That which has just been said is also applicable to the contention of the complainants that the order is invalid because, while the milling company made no complaint with respect to the grain product rate, the order gives it the benefit of the lower flour rate upon all its grain products. The whole subject was fully presented to the commission. If there was error or inadvertence in according to all the milling company’s products the flour rate, application might perhaps be made to the commission to correct it. But we cannot hold as a matter of law that the order was rendered invalid thereby. And, in so far as the objection goes to the reasonableness of the order, we think that it should not be determined upon this application.
The final contention of the complainants is that it is impossible as a practical matter to comply with the order, and that it should be set aside as unenforceable. This objection is not strictly a legal one, but involves the reasonableness of the order. We shall not enter into a full examination of it upon this preliminary application. Indeed, the extent to which this court under the Hepburn amendment may inquire into the mere reasonableness of orders made by the commission is a most serious question.
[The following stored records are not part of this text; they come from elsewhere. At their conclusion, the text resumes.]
Surrogate-model predictions for materials that may not exist (not simulated directly).

formula  symmetry  system  theory  remark  result
RbB3  P4/mbm  Y on Rb's site  an ML model of the study of a defect (r²SCAN, against HSE06's band edges)  further charges may be stable  ΔE_f of the defect at midgap under optimal growth conditions for its formation 3.03 eV
Y2RhCuGa4  Amm2  -  ML-r²SCAN  -  plasma frequency 3.86 eV
tetragonal PtS(001)/orthorhombic CaB2O4(101)  -  -  ML-r²SCAN+rVV10 with HSE06 band edges  -  valence band offset (PtS relative to CaB2O4) 2.69 eV
trigonal CaMg2N2  P-3m1  K_Ca defect, at the allowed chemical potentials that minimize its formation energy  ML-r²SCAN with HSE06 band edges  further charges may be stable  formation energy with the Fermi level at midgap 1.24 eV
(001) orthorhombic CaMnPtSi2Ta5 surface  Cmcm  -  ML-r²SCAN  -  WF 2.96 eV
amorphous Ta49Sb34Y17 oxide  -  -  ML-r²SCAN  a learned potential made the glass  predicted E_g (with band tails) 3.50 eV
Al0.625Ga0.375As/InP heterojunction (substrate: GaAs(001))  -  -  ML-HSE06 + spin-orbit coupling  this method failed a lab check  conduction band offset (InP relative to Al0.625Ga0.375As) -0.50 eV
orthorhombic S2SeSr2Zn  Cmc2_1  V_S defect  ML-r²SCAN with HSE06 band edges  further charges may be stable  acceptor ionization energy (-1/0) 3.10 eV
Cu(001) on Y2Si2O7(111) (thortveitite structure)  -  -  ML-r²SCAN+rVV10 with HSE06 band edges  -  electron barrier height 2.36 eV
triclinic As2Mg3NaO11Sb  P1  -  ML-r²SCAN  -  m_h* 10.1 mₑ
(310) tetragonal O5Se5Si4 surface  I4/mmm  -  ML-r²SCAN+rVV10  -  surface energy per unit area 0.36 J/m2
hexagonal Ca3Cl8Pb  P6_3mc  -  ML-HSEsol  -  predicted band gap E_g 5.38 eV
film of La(001) on Mo-terminated Mo2B(001) (CuAl2 structure)  -  -  ML-r²SCAN+rVV10  this method failed a lab check  separation work 2.95 J/m2
amorphous W82B14Fe4  -  -  ML-r²SCAN  a learned potential made the glass  formation energy per atom 0.27 eV atom⁻¹
monoclinic CCl5Gd3  C2/c  -  ML-r²SCAN+rVV10  -  m_h* 4.4 mₑ
Ti2VCo20B6  Fm-3m  -  ML-r²SCAN  -  modulus of rigidity (G) 117 GPa
tetragonal Al2MoO6  P4_2/mnm  -  ML-r²SCAN  -  electronic dielectric permittivity ε_el (r2SCAN meta-GGA) 5.33
tetragonal Al4Re8ScTi3  I4/m  -  ML-HSE  -  predicted band gap E_g 0.00 eV
monoclinic Cu6Ni5Pd3W3  Pm  -  ML-r²SCAN  -  ρ(300 K) 24.6 μΩ-cm
rhombohedral BaSiF6(11-20) deposited on cubic InP(110)  -  -  ML-r²SCAN+rVV10  this method failed a lab check  ideal work of separation (W_sep) 0.33 J/m2
triclinic MgO12Ta4V  P1  -  ML-r²SCAN+U  -  bulk modulus B_0 151 GPa
triclinic BaP8  P-1  -  ML-r²SCAN  -  electronic dielectric permittivity ε_el (r2SCAN meta-GGA) 9.8
P63/mmc WSe2(0001) on Fm-3m SrO(100)  -  -  ML-r²SCAN+rVV10  this method failed a lab check  ideal work of separation (W_sep) 0.40 J/m2
single-layer SnS2 in contact with Pd(110)  -  -  ML-r²SCAN+rVV10  -  rigid work of separation 1.96 J/m2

Section 15 provides that orders of the commission shall take effect and remain in force a prescribed time, unless “suspended or set aside by a court of competent jurisdiction.” Under one possible construction of this provision, a court could only set aside an order when it infringed upon a constitutional right of the carrier, or failed to comply with the provisions of the statute. The objections to the validity of the present order which have already been examined illustrate these questions which the court undoubtedly has power to pass upon. On the other hand, under another possible construction of the provision, the court has power to pass upon the reasonableness *140of the orders of the commission upon their merits. We notice a trend in the decisions toward the latter construction, but we deem it inexpedient to express any opinion in the matter until after final hearing. For the present it is sufficient to say that, assuming that we have the broad power of revision, we are not now satisfied from an examination of the moving papers that the order is unreasonable and impracticable. Certainly, we think that it is not so clearly impracticable that its enforcement should be suspended pending suit and without a trial of its working.
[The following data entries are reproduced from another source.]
Values estimated by a neural network for known or invented materials (not simulated directly).

We ran ML-r2SCAN+rVV10 on HoAuF8 in P21/m (remark: 4f levels left out) and found that its predicted band gap with spin-orbit coupling is 2.3 eV.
ML-r²SCAN+rVV10 predicts that B16H14O10 (space group P-1, no. 2) has a CB1–CB2 separation of 0.19 eV.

Approximate values from a learned model for possibly hypothetical materials (not first-principles results):

| formula | symmetry | case | method | remark | (1+/0) charge transition level above the VBM [eV] |
|---|---|---|---|---|---|
| Y₂SnSe₄ | C2/m | Se on the Y site (SeY) | ML-DD-RSH-CAM | further charges may be stable | 0.3 |
| SrY2O4 | Pbcm | interstitial Y | ML-r2SCAN with HSE06 band edges | further charges may be stable | 4.9 |
| KLi4NbO5 | P-1 | F on O's site | ML-DD-RSH-CAM | further charges may be stable | 5.6 |
| Mg₃ZnTe₄ | P4̄3m | substitutional Al impurity at the Zn site (AlZn) | ML-HSE06 hybrid DFT | further charges may be stable | 2.7 |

The complainants contend that a preliminary injunction should be granted because they would suffer irreparable damage if the order should be put into effect and should subsequently be held invalid. ■ But we are unable to see how the damages of the carriers in that contingency would be any more irreparable than would be those of the milling company in- case the order should be suspended, and should subsequently be held valid.
The application for a preliminary injunction is denied.